◆ **THE TASK**: Some of the lines below need repeating. Reproduce exactly those between the lines holding "cubic Laves phase" and "HgMoO4, C2/c, +1.6%", inclusive.

Stored items:

Computed values

compound, space group, case, theory, remark, result, expt.
Ca3Lu4O9, R32, -, MACE-MPA-0+D3(BJ) (machine-learned potential), -, Hill-averaged shear modulus GH 57.66 GPa; VRH Young's modulus 150.0 GPa; C11 216.7 GPa; C12 104.9 GPa; C13 59.52 GPa; C33 247.7 GPa, -
In2TeSe, Cm, uniaxially strained by +2% along [010], HISS+SOC, -, calculated VBM–CBM gap 1.11 eV, -
Al3P2As, Pmm2, -, HLE17, -, calculated VBM–CBM gap 2.43 eV, -
wolframite-type MgMoO4, P2/c, under 2 GPa, r2SCAN+D3(BJ), -, atomic volume 10.6 Å3/atom, "MgMoO4 (C2/m) at ambient pressure: volume = 13.23 Å³/atom (293 K, diffraction)"
Mg2Zn3O5, I-4m2, "biaxial ε∥ = -2%, (001) plane", PET-OMat-S+D3(BJ) (machine-learned potential), -, isotropic average of the lattice thermal conductivity tensor at room temperature 28.84 W/m-K; lattice thermal conductivity perpendicular to the c axis at room temperature 34.10 W/m-K; average lattice thermal conductivity of the isotopically pure crystal at room temperature 31.01 W/m-K, -
Mg2Hg5S7, R3m, under +1.5% shear between [0001] and [1-100], DFT-PBEsol, without LO-TO splitting, highest Γ-point phonon frequency 357 cm^-1, -
Ni8Sn, I4/mmm, +1.5% biaxial strain in the (001) plane, DFT-r2SCAN, -, D(E) averaged from about 0.2 eV below to about 0.2 eV above EF 1.107 states/eV per atom; spin polarization near EF -65.77 %; maximum atom-resolved spin moment 0.650 μB; elastic strain energy 3.770 meV/atom; average in-plane stress (σxx + σyy)/2 (tensile > 0) 3.321 GPa, -
ScIrCu6, Fm-3m, -, PET-MAD-S 1.6 (machine-learned potential), -, Hill-averaged shear modulus GH 61.72 GPa; VRH Young's modulus 161.9 GPa; C11 178.8 GPa; C12 124.9 GPa; C44 106.4 GPa; Poisson's ratio νH in the Hill approximation 0.311, -
SrPtO3, Cmcm, -, DFT-r2SCAN, -, a 3.205 angstrom; unit cell dimension b 10.28 angstrom; lattice constant c 7.559 angstrom; density ρ 8.818 g/cm3; average distance from each atom to its closest neighbor 2.124 angstrom, -
cubic Laves phase NbCr2, -, uniaxially strained by +1.2% along [110], TASK, -, D(E) averaged from about 0.2 eV below to about 0.2 eV above EF 0.943 states/eV per atom, -
HgMoO4, C2/c, +1.6% uniaxial strain along [100], PET-OMat-S (machine-learned potential), -, elastic strain energy 1.491 meV/atom; stress along the uniaxial loading direction (positive for tension) 2.070 GPa, -
Ir3PtAl4, P4/mmm, -, PET-OMAD-S (machine-learned potential), -, atomic volume 13.7 Å3/atom, -
YIrCoSi2, I-4m2, -, PET-OMat-S (machine-learned potential), -, atomic volume 15.7 Å3/atom, -
CaAg2In, P4/mmm, -, DFT-HSE06, -, atomic volume 22.9 Å3/atom, -
MgCdZn2Se4, P-42m, -, DFT-r2SCAN, -, ΔHf -0.97 eV per atom, -
K2NaLiCu4Se4, C2/m, -, rMS-RPBEl, doubtful: it includes the strain energy of another functional's geometry, ΔHf -0.58 eV per atom, -
Ag4CuAu3Bi4, I-42m, keeping the Ag4CuAu3Sb4 lattice, HISS, -, D(E) averaged from about 0.4 eV below to about 0.4 eV above EF 0.240 states/eV per atom, -
Ba4Ga4Al3Si, I-42m, -, DFT-PBEsol, -, ΔHf -0.39 eV per atom, -
K2Li2SeTe, P4mm, +1.2% uniaxial strain along [110], DFT-r2SCAN, -, atomic volume 27.4 Å3/atom, -
Na2Li2SSe, P4mm, -, PET-OMat-S (machine-learned potential), -, Hill-averaged shear modulus GH 22.67 GPa; VRH Young's modulus 55.09 GPa; C11 71.11 GPa; C12 6.06 GPa; C13 19.01 GPa; C33 59.47 GPa, -
Hf2Cu3Ga, R-3m, -, r2SCAN+D3(BJ)-ATM, -, ΔHf -0.25 eV per atom, -
La2O2Te, I4/mmm, -, DFT-PBEsol, -, isotropic average of the lattice thermal conductivity tensor at room temperature 8.496 W/m-K; lattice thermal conductivity perpendicular to the c axis at room temperature 10.48 W/m-K; κph ∥ c at room temperature 4.529 W/m-K; average lattice thermal conductivity of the isotopically pure crystal at room temperature 8.752 W/m-K, -
WNb2Mo3, Cmmm, -, HSEsol, -, calculated VBM–CBM gap 0.00 eV, -
Y2Ir2In, Immm, "biaxial ε∥ = +1.5%, (100) plane", PET-OMAD-S (machine-learned potential), -, softest optical mode frequency at q = 0 (negative if unstable) 85.30 cm^-1, -
VAu, P4/mmm, -, mBEEF, -, atomic volume 14.8 Å3/atom, -
HfSeH2, Pmn21, -, DFT-r2SCAN, -, ΔHf -0.86 eV per atom, -
L12 MnNi3, Pm-3m, "biaxial ε∥ = -0.8%, (001) plane", DFT-r2SCAN, -, atomic volume 11.1 Å3/atom, unstrained MnNi3 (Pm-3m): volume = 11.60 Å³/atom (diffraction)
ScHfAl, P4/nmm, -, DFT-r2SCAN, -, "phonon resistivity ρph perpendicular to c at room temperature 58.77 micro-ohm cm; ρc (phonon-limited, 300 K) 112.0 micro-ohm cm; electron-phonon interaction constant lambda 0.607; mean free path le of conduction electrons at room temperature 2.983 nm", -
HgZnSSe, P3m1, "biaxial ε∥ = +2%, (0001) plane", AM05, -, atomic volume 24.7 Å3/atom, -
MoZr2C3, P3m1, -, DFT-HSE06, without LO-TO splitting, highest Γ-point phonon frequency 716 cm^-1, -
In2Ga4As3Sb3, P3m1, -, PET-OMat-S+D3(BJ) (machine-learned potential), -, ΔHf -0.14 eV per atom, -
CdZn3Te4, P-4m2, -, Stillinger-Weber (force field), -, softest optical mode frequency at q = 0 (negative if unstable) 48.48 cm^-1, -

◆ **TASK SOLUTION**:
cubic Laves phase NbCr2, -, uniaxially strained by +1.2% along [110], TASK, -, D(E) averaged from about 0.2 eV below to about 0.2 eV above EF 0.943 states/eV per atom, -
HgMoO4, C2/c, +1.6% uniaxial strain along [100], PET-OMat-S (machine-learned potential), -, elastic strain energy 1.491 meV/atom; stress along the uniaxial loading direction (positive for tension) 2.070 GPa, -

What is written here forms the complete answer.